**SET OF TASKS**:
1 > List every person whose name appears in an "On ... wrote:" attribution line of the NFS thread, naming each person only once.
2 > According to the NFS thread, what did pluknet modify the patch to defer, and with what?

**TEXT PROVIDED**:
=====
LOR on nfs: vfs_vnops.c:301 kern_descrip.c:1580

Kostik Belousov kostikbel at gmail.com
Fri Aug 20 19:19:58 UTC 2010


On Fri, Aug 20, 2010 at 08:55:08PM +0400, pluknet wrote:
> On 19 August 2010 17:34, John Baldwin <jhb at freebsd.org> wrote:
> > On Thursday, August 19, 2010 5:29:25 am pluknet wrote:
> >> On 19 August 2010 00:07, John Baldwin <jhb at freebsd.org> wrote:
> >> > On Wednesday, August 18, 2010 3:17:56 pm pluknet wrote:
> >> >> On 18 August 2010 23:11, pluknet <pluknet at gmail.com> wrote:
> >> >> > On 18 August 2010 17:46, Kostik Belousov <kostikbel at gmail.com> wrote:
> >> >> >> On Wed, Aug 18, 2010 at 02:43:19PM +0400, pluknet wrote:
> >> >> >>> On 18 August 2010 12:07, pluknet <pluknet at gmail.com> wrote:
> >> >> >>> > On 17 August 2010 20:04, Kostik Belousov <kostikbel at gmail.com> wrote:
> >> >> >>> >
> >> >> >>> >>
> >> >> >>> >> Also please take a note of the John' suggestion to use the taskqueue.
> >> >> >>> >
> >> >> >>> > I decided to go this road. Thank you both.
> >> >> >>> > Now I do nfs buildkernel survive and prepare some benchmark results.
> >> >> >>> >
> >> >> >>>
> >> >> >>> So, I modified the patch to defer proc_create() with taskqueue(9).
=====
**DATA EXTRACT**:
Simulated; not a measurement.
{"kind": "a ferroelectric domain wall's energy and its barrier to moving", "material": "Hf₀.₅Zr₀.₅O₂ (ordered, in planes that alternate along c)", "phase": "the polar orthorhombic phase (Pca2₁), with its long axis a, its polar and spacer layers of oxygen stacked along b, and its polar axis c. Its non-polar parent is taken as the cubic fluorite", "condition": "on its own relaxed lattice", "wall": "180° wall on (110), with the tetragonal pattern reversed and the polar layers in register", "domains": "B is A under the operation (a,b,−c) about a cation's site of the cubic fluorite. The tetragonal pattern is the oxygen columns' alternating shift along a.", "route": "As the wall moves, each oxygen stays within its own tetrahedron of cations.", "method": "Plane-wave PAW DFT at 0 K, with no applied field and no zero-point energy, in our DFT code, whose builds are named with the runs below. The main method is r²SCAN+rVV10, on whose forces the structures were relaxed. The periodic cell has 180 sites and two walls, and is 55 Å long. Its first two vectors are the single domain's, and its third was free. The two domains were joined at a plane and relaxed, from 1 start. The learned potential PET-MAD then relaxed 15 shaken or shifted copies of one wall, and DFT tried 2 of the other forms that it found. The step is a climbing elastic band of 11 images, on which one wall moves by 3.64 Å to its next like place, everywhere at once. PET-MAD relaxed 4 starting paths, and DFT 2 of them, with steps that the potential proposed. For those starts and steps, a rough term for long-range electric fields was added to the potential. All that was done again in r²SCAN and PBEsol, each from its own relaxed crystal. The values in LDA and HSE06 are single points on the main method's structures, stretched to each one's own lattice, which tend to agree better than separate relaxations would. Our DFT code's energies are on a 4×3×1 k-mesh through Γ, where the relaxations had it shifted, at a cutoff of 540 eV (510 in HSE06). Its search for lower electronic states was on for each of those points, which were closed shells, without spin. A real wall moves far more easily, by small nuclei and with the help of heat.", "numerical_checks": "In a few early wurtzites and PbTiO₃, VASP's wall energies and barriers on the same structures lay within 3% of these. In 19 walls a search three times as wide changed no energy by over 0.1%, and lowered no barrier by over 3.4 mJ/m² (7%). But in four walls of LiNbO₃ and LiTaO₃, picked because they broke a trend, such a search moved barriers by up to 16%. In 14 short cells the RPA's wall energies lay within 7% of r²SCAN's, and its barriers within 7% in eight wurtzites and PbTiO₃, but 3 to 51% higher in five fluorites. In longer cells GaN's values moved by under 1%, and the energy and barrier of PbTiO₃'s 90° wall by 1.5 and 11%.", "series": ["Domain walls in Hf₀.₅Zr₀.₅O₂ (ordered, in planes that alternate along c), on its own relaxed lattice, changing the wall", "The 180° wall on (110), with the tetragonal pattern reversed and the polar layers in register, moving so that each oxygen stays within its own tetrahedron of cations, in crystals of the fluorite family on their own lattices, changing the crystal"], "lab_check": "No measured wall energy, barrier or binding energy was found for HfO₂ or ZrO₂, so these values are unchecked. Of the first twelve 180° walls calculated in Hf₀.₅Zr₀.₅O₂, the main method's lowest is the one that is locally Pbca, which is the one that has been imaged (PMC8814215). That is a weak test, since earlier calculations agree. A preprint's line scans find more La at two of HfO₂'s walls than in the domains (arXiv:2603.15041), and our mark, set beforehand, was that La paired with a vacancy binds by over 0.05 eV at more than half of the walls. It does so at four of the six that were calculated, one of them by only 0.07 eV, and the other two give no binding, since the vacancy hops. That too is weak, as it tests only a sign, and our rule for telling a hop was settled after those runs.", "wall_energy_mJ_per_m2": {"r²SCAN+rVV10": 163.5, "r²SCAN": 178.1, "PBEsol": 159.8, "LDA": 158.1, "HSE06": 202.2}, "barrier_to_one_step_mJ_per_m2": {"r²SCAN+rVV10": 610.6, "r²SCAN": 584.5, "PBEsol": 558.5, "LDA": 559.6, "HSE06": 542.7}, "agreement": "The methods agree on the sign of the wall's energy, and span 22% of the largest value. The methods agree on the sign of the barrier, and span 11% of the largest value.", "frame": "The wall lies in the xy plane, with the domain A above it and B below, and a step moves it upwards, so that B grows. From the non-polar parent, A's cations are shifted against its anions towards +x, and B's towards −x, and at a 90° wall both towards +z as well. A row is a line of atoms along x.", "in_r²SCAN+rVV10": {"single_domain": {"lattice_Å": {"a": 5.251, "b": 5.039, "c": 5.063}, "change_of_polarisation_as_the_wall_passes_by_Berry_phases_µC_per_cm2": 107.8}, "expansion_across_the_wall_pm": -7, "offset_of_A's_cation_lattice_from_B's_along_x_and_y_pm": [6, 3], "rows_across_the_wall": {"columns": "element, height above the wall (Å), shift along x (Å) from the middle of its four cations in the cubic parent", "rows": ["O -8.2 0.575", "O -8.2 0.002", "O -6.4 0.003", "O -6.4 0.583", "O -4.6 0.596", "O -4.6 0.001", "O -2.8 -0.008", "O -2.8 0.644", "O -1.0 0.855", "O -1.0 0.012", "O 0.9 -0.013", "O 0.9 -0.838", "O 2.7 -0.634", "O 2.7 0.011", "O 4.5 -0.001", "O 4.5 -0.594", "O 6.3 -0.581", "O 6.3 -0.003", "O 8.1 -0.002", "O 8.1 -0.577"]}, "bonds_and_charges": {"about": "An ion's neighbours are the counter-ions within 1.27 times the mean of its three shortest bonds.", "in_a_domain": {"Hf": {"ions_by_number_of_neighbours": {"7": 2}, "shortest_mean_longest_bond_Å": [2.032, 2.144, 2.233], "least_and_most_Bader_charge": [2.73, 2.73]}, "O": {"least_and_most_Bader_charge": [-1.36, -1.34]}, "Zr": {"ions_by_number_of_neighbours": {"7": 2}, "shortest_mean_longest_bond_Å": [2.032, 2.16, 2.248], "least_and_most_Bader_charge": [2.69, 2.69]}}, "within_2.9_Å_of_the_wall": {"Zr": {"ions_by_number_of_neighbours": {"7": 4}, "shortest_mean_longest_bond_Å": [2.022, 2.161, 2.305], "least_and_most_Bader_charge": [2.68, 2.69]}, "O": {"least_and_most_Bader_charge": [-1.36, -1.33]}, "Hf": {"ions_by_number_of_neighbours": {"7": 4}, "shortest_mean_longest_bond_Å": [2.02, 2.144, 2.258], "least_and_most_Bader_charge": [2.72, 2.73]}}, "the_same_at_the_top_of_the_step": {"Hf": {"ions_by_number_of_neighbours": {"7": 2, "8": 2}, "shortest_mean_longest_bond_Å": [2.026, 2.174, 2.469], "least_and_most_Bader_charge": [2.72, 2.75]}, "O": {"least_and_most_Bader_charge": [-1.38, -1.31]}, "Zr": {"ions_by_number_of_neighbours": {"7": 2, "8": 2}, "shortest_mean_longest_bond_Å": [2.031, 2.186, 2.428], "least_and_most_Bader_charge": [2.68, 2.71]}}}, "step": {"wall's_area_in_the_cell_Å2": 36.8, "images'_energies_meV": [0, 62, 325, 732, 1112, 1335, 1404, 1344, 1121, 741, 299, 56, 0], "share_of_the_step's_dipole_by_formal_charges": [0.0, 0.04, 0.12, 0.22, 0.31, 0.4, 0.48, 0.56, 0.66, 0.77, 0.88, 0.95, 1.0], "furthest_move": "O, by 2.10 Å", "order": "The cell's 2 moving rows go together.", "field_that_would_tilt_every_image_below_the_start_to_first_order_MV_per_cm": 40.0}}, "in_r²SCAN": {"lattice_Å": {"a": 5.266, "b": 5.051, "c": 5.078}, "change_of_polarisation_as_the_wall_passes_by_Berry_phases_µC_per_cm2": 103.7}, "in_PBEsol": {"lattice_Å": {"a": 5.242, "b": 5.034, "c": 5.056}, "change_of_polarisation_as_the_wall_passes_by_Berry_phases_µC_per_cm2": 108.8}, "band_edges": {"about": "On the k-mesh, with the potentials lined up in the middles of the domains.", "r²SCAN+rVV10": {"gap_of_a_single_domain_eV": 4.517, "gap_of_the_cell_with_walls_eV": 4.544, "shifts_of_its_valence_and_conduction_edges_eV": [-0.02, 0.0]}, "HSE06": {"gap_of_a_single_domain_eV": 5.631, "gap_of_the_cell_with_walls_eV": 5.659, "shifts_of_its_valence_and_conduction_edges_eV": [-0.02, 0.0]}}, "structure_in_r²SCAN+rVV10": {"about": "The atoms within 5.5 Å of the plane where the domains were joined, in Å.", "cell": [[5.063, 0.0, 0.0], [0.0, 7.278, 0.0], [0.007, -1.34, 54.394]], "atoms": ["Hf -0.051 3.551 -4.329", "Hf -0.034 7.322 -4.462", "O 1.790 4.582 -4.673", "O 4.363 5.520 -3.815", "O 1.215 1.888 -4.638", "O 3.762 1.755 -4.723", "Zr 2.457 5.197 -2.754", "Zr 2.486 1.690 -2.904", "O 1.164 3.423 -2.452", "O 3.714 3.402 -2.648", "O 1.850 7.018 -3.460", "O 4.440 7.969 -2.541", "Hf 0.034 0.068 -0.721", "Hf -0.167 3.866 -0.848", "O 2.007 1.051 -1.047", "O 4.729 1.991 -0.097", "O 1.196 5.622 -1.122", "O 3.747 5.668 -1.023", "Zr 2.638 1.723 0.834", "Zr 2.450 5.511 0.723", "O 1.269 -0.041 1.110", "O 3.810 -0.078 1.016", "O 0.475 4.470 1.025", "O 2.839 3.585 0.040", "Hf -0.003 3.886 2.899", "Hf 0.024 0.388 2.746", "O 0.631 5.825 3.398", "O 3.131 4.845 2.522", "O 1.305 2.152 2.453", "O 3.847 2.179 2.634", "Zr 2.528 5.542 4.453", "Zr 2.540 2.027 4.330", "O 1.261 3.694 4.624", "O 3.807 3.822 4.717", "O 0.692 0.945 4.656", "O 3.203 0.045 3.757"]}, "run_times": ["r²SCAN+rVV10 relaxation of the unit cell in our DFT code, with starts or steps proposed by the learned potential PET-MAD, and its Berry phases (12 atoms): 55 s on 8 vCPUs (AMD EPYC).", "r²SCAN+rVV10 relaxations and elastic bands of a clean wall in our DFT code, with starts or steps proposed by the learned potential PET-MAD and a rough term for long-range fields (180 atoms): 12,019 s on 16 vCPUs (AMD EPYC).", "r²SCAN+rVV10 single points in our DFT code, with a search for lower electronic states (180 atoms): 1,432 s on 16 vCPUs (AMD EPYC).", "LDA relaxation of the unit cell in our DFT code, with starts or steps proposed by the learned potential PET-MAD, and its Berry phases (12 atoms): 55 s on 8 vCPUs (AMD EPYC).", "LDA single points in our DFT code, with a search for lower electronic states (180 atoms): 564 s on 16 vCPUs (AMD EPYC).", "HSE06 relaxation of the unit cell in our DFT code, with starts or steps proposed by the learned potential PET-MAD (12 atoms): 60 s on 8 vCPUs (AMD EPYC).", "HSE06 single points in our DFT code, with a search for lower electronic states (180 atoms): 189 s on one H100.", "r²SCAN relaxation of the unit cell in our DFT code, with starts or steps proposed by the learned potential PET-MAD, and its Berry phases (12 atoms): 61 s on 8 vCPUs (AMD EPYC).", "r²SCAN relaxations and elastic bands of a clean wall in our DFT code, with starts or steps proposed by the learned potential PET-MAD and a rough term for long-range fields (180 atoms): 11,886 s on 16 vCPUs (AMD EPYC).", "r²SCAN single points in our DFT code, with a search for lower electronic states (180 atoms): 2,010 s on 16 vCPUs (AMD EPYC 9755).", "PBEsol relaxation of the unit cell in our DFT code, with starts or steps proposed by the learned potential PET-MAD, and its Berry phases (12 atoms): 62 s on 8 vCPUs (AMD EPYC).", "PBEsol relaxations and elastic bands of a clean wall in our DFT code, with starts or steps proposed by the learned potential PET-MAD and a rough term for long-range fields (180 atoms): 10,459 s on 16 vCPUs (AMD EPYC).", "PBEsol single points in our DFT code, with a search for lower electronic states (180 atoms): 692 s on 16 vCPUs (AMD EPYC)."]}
=====
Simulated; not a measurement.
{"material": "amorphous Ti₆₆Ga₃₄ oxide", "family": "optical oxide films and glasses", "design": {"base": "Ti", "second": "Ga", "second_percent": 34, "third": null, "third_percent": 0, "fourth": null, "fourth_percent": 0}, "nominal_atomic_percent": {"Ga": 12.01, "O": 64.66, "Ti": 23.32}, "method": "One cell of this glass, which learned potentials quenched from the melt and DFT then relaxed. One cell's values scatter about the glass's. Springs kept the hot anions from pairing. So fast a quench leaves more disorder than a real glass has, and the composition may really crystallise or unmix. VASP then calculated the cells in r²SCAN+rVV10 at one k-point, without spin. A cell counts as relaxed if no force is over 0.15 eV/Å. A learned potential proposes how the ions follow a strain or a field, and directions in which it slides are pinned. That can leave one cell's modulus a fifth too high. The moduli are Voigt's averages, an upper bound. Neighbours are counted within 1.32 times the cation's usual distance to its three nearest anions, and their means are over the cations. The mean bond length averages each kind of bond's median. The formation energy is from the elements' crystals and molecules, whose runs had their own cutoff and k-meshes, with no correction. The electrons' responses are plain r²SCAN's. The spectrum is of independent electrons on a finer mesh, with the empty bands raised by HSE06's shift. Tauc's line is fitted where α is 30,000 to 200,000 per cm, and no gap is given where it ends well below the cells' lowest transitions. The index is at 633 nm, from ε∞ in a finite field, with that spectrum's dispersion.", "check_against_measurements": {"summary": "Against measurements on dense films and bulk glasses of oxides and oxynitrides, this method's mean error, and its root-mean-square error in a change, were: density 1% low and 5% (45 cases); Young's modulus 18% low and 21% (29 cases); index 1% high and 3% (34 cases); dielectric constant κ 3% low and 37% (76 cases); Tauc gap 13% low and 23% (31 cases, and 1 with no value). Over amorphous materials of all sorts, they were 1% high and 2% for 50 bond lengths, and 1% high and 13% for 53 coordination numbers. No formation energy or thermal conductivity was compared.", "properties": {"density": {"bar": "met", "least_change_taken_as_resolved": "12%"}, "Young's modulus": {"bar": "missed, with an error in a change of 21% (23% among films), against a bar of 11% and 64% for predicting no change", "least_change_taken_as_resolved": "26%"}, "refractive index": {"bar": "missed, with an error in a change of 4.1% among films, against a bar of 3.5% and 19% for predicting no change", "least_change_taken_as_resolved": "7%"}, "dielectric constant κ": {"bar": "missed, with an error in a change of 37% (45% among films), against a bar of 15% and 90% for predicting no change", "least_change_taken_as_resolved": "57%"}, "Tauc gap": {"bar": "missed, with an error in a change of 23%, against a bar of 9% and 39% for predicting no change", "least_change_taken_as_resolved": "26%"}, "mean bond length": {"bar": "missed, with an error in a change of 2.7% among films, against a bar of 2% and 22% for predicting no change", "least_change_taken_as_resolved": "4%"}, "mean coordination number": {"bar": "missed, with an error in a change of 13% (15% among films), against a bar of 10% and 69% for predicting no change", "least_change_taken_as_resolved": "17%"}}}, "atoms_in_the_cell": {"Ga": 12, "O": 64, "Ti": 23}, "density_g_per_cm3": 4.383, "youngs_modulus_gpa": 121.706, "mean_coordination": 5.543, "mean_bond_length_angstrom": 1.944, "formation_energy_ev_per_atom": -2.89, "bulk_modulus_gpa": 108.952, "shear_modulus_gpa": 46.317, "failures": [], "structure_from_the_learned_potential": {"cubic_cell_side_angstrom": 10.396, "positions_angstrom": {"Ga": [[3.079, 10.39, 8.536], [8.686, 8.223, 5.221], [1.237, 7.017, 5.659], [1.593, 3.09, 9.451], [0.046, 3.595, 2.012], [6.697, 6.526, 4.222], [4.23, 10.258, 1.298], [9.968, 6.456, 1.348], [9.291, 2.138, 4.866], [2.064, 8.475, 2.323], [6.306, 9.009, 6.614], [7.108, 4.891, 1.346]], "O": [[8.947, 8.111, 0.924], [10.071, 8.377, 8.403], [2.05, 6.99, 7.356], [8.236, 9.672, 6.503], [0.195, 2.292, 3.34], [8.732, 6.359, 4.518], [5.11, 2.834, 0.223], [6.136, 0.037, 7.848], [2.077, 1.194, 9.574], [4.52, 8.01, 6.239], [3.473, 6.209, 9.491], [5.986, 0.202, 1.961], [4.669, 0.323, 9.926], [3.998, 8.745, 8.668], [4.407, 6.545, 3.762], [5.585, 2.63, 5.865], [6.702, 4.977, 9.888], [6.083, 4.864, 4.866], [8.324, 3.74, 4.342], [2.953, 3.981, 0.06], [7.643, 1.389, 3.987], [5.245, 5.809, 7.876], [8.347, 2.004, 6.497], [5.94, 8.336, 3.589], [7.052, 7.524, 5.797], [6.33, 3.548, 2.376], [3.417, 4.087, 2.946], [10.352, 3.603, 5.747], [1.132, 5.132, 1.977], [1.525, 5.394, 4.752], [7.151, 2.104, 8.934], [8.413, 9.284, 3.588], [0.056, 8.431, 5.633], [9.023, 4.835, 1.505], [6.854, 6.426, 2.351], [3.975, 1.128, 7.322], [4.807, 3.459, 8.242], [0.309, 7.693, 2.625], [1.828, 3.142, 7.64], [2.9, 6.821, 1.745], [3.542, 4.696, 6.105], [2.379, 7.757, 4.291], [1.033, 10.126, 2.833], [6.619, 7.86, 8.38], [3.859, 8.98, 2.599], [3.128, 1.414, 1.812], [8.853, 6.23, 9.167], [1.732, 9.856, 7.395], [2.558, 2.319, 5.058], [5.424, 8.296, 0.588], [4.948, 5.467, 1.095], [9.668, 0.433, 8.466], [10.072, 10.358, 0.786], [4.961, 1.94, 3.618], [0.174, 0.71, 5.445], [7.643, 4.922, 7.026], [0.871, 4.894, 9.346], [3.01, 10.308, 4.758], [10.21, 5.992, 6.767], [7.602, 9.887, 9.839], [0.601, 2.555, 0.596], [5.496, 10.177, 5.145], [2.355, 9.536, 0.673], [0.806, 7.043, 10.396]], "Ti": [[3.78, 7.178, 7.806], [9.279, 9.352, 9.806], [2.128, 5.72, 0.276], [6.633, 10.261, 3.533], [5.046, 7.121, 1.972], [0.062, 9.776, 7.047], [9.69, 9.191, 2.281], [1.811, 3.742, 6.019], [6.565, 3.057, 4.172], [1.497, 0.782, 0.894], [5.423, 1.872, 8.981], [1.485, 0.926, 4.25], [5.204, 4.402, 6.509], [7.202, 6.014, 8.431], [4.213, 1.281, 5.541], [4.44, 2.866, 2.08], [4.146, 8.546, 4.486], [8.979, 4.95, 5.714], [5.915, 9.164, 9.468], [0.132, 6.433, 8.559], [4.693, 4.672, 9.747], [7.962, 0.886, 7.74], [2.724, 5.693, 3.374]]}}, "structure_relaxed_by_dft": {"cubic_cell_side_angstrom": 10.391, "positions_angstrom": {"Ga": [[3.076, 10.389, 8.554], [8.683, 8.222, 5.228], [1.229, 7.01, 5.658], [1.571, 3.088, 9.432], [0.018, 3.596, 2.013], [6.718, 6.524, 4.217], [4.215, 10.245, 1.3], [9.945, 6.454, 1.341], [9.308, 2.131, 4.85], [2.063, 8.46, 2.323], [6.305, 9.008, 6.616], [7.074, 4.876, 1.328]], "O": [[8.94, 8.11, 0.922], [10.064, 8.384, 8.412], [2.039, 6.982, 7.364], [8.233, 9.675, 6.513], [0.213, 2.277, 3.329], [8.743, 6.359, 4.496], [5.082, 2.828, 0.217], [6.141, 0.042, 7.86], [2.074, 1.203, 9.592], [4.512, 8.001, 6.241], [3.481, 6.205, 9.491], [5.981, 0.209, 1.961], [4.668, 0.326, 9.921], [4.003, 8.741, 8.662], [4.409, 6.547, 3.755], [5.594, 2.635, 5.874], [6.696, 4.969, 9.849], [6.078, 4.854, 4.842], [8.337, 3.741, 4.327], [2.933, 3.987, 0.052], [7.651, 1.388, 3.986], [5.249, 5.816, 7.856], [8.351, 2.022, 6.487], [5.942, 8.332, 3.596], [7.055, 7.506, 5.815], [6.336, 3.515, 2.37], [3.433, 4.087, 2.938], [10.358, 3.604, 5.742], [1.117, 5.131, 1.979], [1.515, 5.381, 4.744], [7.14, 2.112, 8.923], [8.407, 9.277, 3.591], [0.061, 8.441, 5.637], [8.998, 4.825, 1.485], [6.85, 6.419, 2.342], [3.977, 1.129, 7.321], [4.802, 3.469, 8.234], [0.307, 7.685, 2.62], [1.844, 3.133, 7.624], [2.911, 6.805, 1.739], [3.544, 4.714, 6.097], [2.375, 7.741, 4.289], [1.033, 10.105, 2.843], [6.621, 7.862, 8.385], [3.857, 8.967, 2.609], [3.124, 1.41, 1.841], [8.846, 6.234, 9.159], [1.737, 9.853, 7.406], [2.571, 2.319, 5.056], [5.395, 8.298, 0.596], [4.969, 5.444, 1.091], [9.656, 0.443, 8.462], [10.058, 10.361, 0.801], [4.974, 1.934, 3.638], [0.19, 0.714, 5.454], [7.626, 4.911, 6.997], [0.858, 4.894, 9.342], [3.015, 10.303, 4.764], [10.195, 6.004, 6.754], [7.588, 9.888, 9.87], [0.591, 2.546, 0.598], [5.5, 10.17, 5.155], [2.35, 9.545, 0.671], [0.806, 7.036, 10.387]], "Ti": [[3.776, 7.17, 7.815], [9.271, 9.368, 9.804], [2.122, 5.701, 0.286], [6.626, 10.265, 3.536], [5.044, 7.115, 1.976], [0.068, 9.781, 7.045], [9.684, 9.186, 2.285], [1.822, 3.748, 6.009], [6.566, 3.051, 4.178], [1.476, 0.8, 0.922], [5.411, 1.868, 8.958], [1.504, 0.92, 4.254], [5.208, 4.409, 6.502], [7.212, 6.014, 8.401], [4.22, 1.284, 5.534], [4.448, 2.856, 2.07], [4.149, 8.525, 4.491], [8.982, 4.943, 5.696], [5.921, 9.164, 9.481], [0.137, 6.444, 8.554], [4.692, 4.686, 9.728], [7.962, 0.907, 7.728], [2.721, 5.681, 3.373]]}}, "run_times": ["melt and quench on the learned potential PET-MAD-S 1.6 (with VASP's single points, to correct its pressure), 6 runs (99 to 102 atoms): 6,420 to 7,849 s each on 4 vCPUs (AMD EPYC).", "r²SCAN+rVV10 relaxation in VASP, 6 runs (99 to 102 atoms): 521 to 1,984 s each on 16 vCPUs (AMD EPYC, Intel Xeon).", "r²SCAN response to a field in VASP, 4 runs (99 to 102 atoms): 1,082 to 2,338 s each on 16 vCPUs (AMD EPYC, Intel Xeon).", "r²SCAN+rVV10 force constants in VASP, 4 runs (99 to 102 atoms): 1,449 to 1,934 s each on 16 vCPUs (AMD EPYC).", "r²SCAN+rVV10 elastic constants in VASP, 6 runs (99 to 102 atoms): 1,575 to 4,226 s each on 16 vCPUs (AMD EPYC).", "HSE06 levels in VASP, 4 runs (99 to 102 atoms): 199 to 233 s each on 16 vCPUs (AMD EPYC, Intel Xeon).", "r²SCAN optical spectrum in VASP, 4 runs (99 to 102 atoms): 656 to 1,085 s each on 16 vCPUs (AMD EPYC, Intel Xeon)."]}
=====
**SOLUTIONS TO THE EXERCISE**:
1 > pluknet, John Baldwin, Kostik Belousov

2 > pluknet modified the patch to defer proc_create() with taskqueue(9).